The prevailing attitude from the councilmen can be summed up simply: “We know better.” Given the option of creating a document by the council (one councilman, in this case) or a citizens committee, why would this council willingly relinquish absolute control of the process?
Third, the councilmen are just plain lazy. It’s easier to simply cut and paste from other documents and cobble together vague, generic language than to start from scratch and actually build something original and meaningful. The latter approach requires actually engaging and listening to the people you were elected to serve.
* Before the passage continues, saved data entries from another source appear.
A periodic cell (B47N48P), relaxed in r2SCAN+rVV10:
96
Lattice="3.7508 -6.4965 6.5286 -7.5016 0 6.5286 -5.001 -8.662 0" pbc="T T T"
P -4.996 -7.215 1.009
B 0.001 -2.889 1.644
B -3.729 -9.408 1.734
B -2.469 -7.226 1.747
N -2.5 -5.777 1.697
B -1.249 -5.054 1.656
N -1.25 -3.61 1.671
B -2.499 -2.888 1.736
N 0.002 -1.444 1.679
B -1.266 -0.741 1.748
N -6.303 -7.969 1.762
N -3.697 -7.972 1.771
N -5.002 -5.716 1.781
B -3.742 -5.029 1.767
N -3.749 -3.596 1.774
N -2.511 -1.452 1.76
B -3.748 -12.273 4.807
N -2.496 -11.554 4.778
N 1.256 -5.054 4.769
N -4.997 -11.551 4.886
B -7.502 -10.105 4.924
B -4.999 -10.107 4.914
B -2.498 -10.111 4.868
N -8.753 -9.383 4.897
N -6.25 -9.385 4.929
N -3.748 -9.387 4.915
N -1.249 -9.386 4.89
B -8.757 -7.939 4.87
B -6.251 -7.94 4.928
B -3.752 -7.941 4.928
B -1.249 -7.941 4.91
N -7.505 -7.219 4.914
N -5.001 -7.219 4.946
N -2.499 -7.219 4.928
N 0.002 -7.218 4.885
B -7.504 -5.775 4.91
B -5.001 -5.777 4.931
B -2.499 -5.775 4.929
B 0.006 -5.775 4.86
N -6.253 -5.052 4.924
N -3.75 -5.052 4.932
N -1.246 -5.054 4.909
B -6.253 -3.608 4.909
B -3.751 -3.608 4.93
B -1.248 -3.61 4.91
N -5.002 -2.884 4.915
N -2.499 -2.887 4.929
B -5.005 -1.44 4.87
N -6.251 -12.272 8.127
B -7.5 -11.552 8.117
N -7.496 -10.109 8.15
B -6.248 -9.384 8.147
N -6.246 -7.941 8.14
N -3.754 -7.935 8.133
B -5.001 -7.214 8.108
B -2.504 -7.216 8.138
N -7.502 -5.776 8.146
N -5.006 -5.774 8.076
N -2.505 -5.776 8.089
B -6.253 -5.053 8.11
B -3.754 -5.055 8.082
B -1.262 -5.053 8.147
N -6.251 -3.61 8.13
N -3.747 -3.613 8.088
B -4.994 -2.898 8.146
N -3.75 -12.271 8.197
B -5.002 -11.549 8.157
N -9.987 -10.122 8.233
N -5 -10.106 8.157
B -8.741 -9.39 8.213
B -3.757 -9.373 8.187
N -1.255 -7.938 8.202
B -7.489 -7.219 8.177
B -0.008 -7.22 8.243
N -0.02 -5.777 8.236
B -3.78 -13.719 8.257
B -2.511 -11.521 8.275
N -2.509 -10.087 8.269
B -1.253 -9.376 8.261
N -8.731 -7.946 8.253
N -8.751 -13.715 10.987
B -7.511 -14.431 11.195
B -8.752 -12.282 11.193
B -4.992 -5.77 11.185
N -6.257 -13.715 11.31
B -6.254 -12.272 11.341
N -7.505 -11.553 11.307
B -3.751 -7.938 11.337
N -4.999 -7.214 11.3
N -2.502 -7.213 11.308
N -5.004 -11.55 11.413
B -7.503 -10.11 11.389
B -5.002 -10.105 11.417
N -6.252 -9.384 11.418
N -3.752 -9.381 11.413
B -6.249 -7.938 11.384

A periodic cell (B47N48P, charge -2), relaxed in r2SCAN+rVV10:
96
Lattice="3.7508 -6.4965 6.5286 -7.5016 0 6.5286 -5.001 -8.662 0" pbc="T T T"
N -6.302 -7.954 1.492
N -3.691 -7.968 1.529
N -5.009 -5.733 1.488
B -3.76 -5.04 1.514
N -3.753 -3.598 1.518
B -2.506 -2.884 1.54
N -2.51 -1.447 1.504
B -1.264 -0.721 1.529
B -3.746 -9.391 1.587
B -2.487 -7.214 1.577
N -2.503 -5.763 1.575
B -1.262 -5.048 1.608
N -1.256 -3.606 1.586
B -0.008 -2.88 1.604
N -0.009 -1.449 1.58
P -4.973 -7.274 2.38
B -3.753 -12.272 4.897
N -5.003 -11.55 4.916
N -2.504 -11.547 4.895
B -7.495 -10.105 4.922
B -2.509 -10.103 4.946
N -8.749 -9.379 4.88
N -1.255 -9.381 4.915
B -8.739 -7.937 4.88
B -1.262 -7.937 4.922
N -7.486 -7.217 4.917
N -0.007 -7.217 4.88
B -7.492 -5.777 4.91
B -2.509 -5.773 4.946
B -0.004 -5.773 4.875
N -6.244 -5.054 4.942
N -1.254 -5.052 4.888
N 1.247 -5.052 4.872
B -6.248 -3.618 4.899
B -3.75 -3.615 4.918
B -1.255 -3.608 4.895
N -5.001 -2.883 4.891
N -2.501 -2.886 4.895
B -4.999 -1.443 4.873
B -5.006 -10.106 4.986
N -6.252 -9.39 5.011
N -3.755 -9.383 5.031
B -6.222 -7.941 5.037
N -2.512 -7.218 4.987
B -4.993 -5.802 5.019
N -3.75 -5.048 4.987
B -3.771 -7.936 5.109
N -5.002 -7.216 5.321
B -3.77 -13.713 8.02
B -2.5 -11.526 8.029
N -6.252 -12.275 8.134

It also requires patience, vigilance and significant research.
You wouldn’t prepare your doctoral thesis using only Wikipedia, would you?
Again, if using a committee is an acceptable and effective approach for addressing such an important issue like homelessness, then why wouldn’t the council employ one for the charter?
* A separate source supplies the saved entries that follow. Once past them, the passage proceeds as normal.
N 0 39.866 10.459
V 1.37 1.882 16.027
V 1.37 4.496 15.978
V 1.37 38.57 15.978
V 1.37 41.183 16.027
N 0 0.692 16.809
V 0 7.125 16.825
V 0 9.735 16.806
V 0 12.353 16.815
V 0 14.972 16.819
V 0 17.595 16.821
V 0 20.22 16.822
V 0 22.845 16.822
V 0 25.47 16.821
V 0 28.093 16.819
V 0 30.712 16.815
V 0 33.33 16.806
V 0 35.94 16.825
N 0 42.373 16.809
N 1.37 8.354 17.411
N 1.37 10.997 17.407
N 1.37 13.636 17.409
N 1.37 16.271 17.408
N 1.37 18.902 17.408
N 1.37 21.533 17.408
N 1.37 24.163 17.408
N 1.37 26.794 17.408
N 1.37 29.429 17.409
N 1.37 32.069 17.407
N 1.37 34.711 17.411
N 1.37 5.764 17.623
N 1.37 37.302 17.623
N 1.37 3.199 17.699
N 1.37 39.866 17.699
V 0 4.525 18.215
V 0 38.541 18.215
V 0 1.807 18.4
V 0 41.258 18.4
N 1.37 0.642 19.115
N 1.37 42.424 19.115

A (10-11) slab (85 N and 80 V atoms), relaxed in r2SCAN with the first 74 atoms held:
165
Lattice="2.7403 0 0 1.3701 43.1306 0 0 0 28.351" pbc="T T F"
N 2.74 26.579 11.525
N 1.37 42.19 11.593
N 2.74 0.418 11.668
N 2.74 29.206 11.67
N 2.74 31.832 11.814
V 2.74 6.796 12.019
N 2.74 34.453 11.959
N 2.74 37.048 12.102
V 2.74 9.418 12.164
N 2.74 39.621 12.243
V 2.74 12.046 12.308
V 2.74 14.672 12.453
N 1.37 2.9 12.597
V 2.74 17.299 12.598
N 1.37 5.473 12.738
V 2.74 19.926 12.743
N 1.37 8.068 12.881
V 2.74 22.552 12.887
N 1.37 10.69 13.026
V 2.74 25.179 13.032
V 1.37 38.3 12.963
V 1.37 40.91 13.107
N 1.37 13.315 13.171
V 2.74 27.806 13.177
V 2.74 1.525 13.313
N 1.37 15.942 13.315
V 2.74 30.432 13.322
V 2.74 4.134 13.457
N 1.37 18.569 13.46
V 2.74 33.06 13.466
N 1.37 21.195 13.605
V 2.74 35.682 13.611
N 1.37 23.822 13.75
N 1.37 26.449 13.894
N 1.37 0.287 14.037
N 1.37 29.076 14.039
N 2.74 42.06 13.962
N 1.37 31.701 14.184
N 1.37 34.323 14.328
V 1.37 6.665 14.389
V 1.37 9.287 14.533
N 1.37 36.918 14.471
N 1.37 39.491 14.613
V 1.37 11.915 14.678
V 1.37 14.542 14.823
N 2.74 2.769 14.966
V 1.37 17.168 14.967
N 2.74 5.342 15.108
V 1.37 19.795 15.112
N 2.74 7.938 15.251
V 1.37 22.422 15.257
V 2.74 38.17 15.332
N 2.74 10.559 15.395
V 1.37 25.048 15.402
N 2.74 13.184 15.54
V 1.37 27.675 15.546
V 2.74 40.779 15.476
V 1.37 1.394 15.683
N 2.74 15.811 15.685
V 1.37 30.301 15.691
V 1.37 4.003 15.826
N 2.74 18.438 15.83
V 1.37 32.93 15.836
N 2.74 21.065 15.974
V 1.37 35.552 15.98
N 2.74 23.692 16.119
N 2.74 26.318 16.264
N 1.37 41.929 16.332
N 2.74 0.157 16.407
N 2.74 28.945 16.409
N 2.74 31.57 16.553
N 2.74 34.192 16.698
V 2.74 6.534 16.758
N 2.74 36.787 16.841
V 2.74 7.063 7.418
V 2.74 9.692 7.514
V 2.74 12.325 7.653
V 2.74 14.936 7.795
N 1.37 3.226 7.902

The bottom line is that process matters. If this charter is really about seizing “local control,” as the proponents like to claim, then how about putting the locals in control of the process? After all, this is the people’s charter, not the council’s.
Employing a charter committee would have instilled faith in the process. It also would have supported the council’s presumed efforts to make the city’s business more transparent. Transparency in government is useless, however, if you can’t participate in a meaningful way in the process. Conducting the bare minimum of public hearings required to put the charter on the ballot is insufficient.
As Mayor Pro Tem Jim Righeimer said at the July 10 council hearing on the charter, “It’s simply a matter of trust.”
What message is the council majority sending when it can’t even trust the community to help craft what is the city’s most important governing document?
I couldn’t agree more, Jim, ultimately it is about trust.
JEFFREY HARLAN is an urban planner who lives on the Eastside of Costa Mesa.